In proceedings of the 35th International Symposium on Microarchitecture, December 2002.
Data prefetching effectively reduces the negative effects of long load latencies on the performance of modern processors. Hardware prefetchers employ hardware structures to predict future memory addresses based on previous patterns. Thread-based prefetchers use portions of the actual program code to determine future load addresses for prefetching.
This paper proposes the use of a pointer cache, which tracks pointer transitions, to aid prefetching. The pointer cache provides, for a given pointer's effective address, the base address of the object pointed to by the pointer. We examine using the pointer cache in a wide issue superscalar processor as a value predictor and to aid prefetching when a chain of pointers is being traversed. When a load misses in the L1 cache, but hits in the pointer cache, the first two cache blocks of the pointed to object are prefetched. In addition, the load's dependencies are broken by using the pointer cache hit as a value prediction.

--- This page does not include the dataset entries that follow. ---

Computed values

Task: estimate the LAK on r²SCAN geometries result for an O atom (bonded to 4 In; 3.50 Å from the defect) at interstitial H (charge +1; as a hydroxyl; nearest metals Ga at 2.4 Å, In at 2.6 Å, Zn at 3.2 Å, Zn at 3.4 Å and Ga at 3.8 Å) in amorphous InGaZnO4 of low density (5.24 g/cm³) (remark: such values missed their lab check; a learned potential made the glass; the structure isn't a minimum in HSE06).
Answer: C_Q (e²qQ/h) of ¹⁷O 1.27 MHz

Q: What does ωB97X-D3(BJ) give for gaseous WF4(OH) (name: tetrafluoro(hydroxo)tungsten)?
A: The zero-point energy correction is 0.633 eV, the lowest harmonic frequency is 135 cm⁻¹ and the harmonic wavenumber of the highest-frequency mode is 3759 cm⁻¹.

DFT results

Calculations on a Mo atom occupying a W lattice site in WTeO6 in R-3 (+1% biaxial strain in the (0001) plane (indexed on the ordered cell), 1 in 4) with PBE0@PBE yield a calculated maximum gap around the Fermi energy of 3.537 eV and a calculated E_LUMO − E_HOMO of 3.537 eV.
Calculations on neutral interstitial Si in tetragonal SiS2 (30-atom supercell) with GGA-PBE yield a calculated maximum gap around the Fermi energy of 1.378 eV and a calculated E_LUMO − E_HOMO of 1.378 eV.
Calculations on an O atom occupying a N lattice site (site 2 of 2) in B3C6PN2 in P1 (substitution level 1/8) with r2SCAN+D4 (remark: doubtful) yield a calculated maximum gap around the Fermi energy of 0.818 eV.
With HSEsol, we obtain for a neutral S vacancy defect (next to 3 Hg and 1 Mg) in magnesium mercury sulfide MgHgS2 in R3m (28-atom supercell) a calculated maximum gap around the Fermi energy of 1.907 eV and a calculated E_LUMO − E_HOMO of 1.907 eV.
{"compound": "Mg12Cd5GaSe6S12", "space_group": "No. 8", "method": "HSEsol", "calculated band gap [eV]": 1.12}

formula; symmetry; case; expt.; functional; result
matlockite (PbFCl); P4/nmm; at 2 GPa; "PbFCl (tetragonal, P4/nmm) at ambient pressure: density 7.05 g/cm³ (298 K); PbFCl (matlockite, P4/nmm) at ambient pressure: a = 4.09, c = 7.21 Å"; DFT-PBEsol; "lattice parameter a 4.029 angstrom; c-axis length 7.090 angstrom; theoretical density 7.551 g cm⁻³; mean distance to the closest neighbouring atom 2.679 angstrom; minimum first-shell distance around Pb 2.504 angstrom; longest Pb–X distance (X = first-shell neighbor) 2.504 angstrom"
Sc2GaAlO6; #146; -; -; DFT-PBEsol; "lowest optical phonon frequency at Γ (imaginary shown as negative) 196.3 cm⁻¹; average electronic part of the relative permittivity 4.414; long-wavelength refractive index n_∞ averaged over polarisation directions 2.101; linear birefringence (e-ray index minus o-ray index) -0.060"
HZO (HfZrO4); #11; +1.6% biaxial strain in the (001) plane; -; DFT-PBEsol; "energy difference ΔE with respect to the unstrained lattice 4.633 meV atom⁻¹; mean in-plane stress σ_∥ (positive = tensile) 4.427 GPa"
Ca3Mg3N4; P2/m; -; -; DFT-HSE06; calculated bandgap energy 1.19 eV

At the r2SCAN+rVV10 level, the hexagonal Ti(0001)/hexagonal BaAgSb(10-10) interface shows a minimum interfacial distance of 2.56 Å and an interfacial dipole energy of 1.06 eV.

According to HSE06 with spin-orbit coupling where it matters, at 300 K, Cd6OS5 (P-4m2, #115) has a conduction-band DOS effective mass from HSE06 of 0.17 mₑ.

We also examine using the pointer cache to allow speculative precomputation to run farther ahead of the main thread of execution than in prior studies. Previously proposed thread-based prefetchers are limited in how far they can run ahead of the main thread when traversing a chain of recurrent dependent loads. When combined with the pointer cache, a speculative thread can make better progress ahead of the main thread, rapidly traversing data structures in the face of cache misses caused by pointer transitions.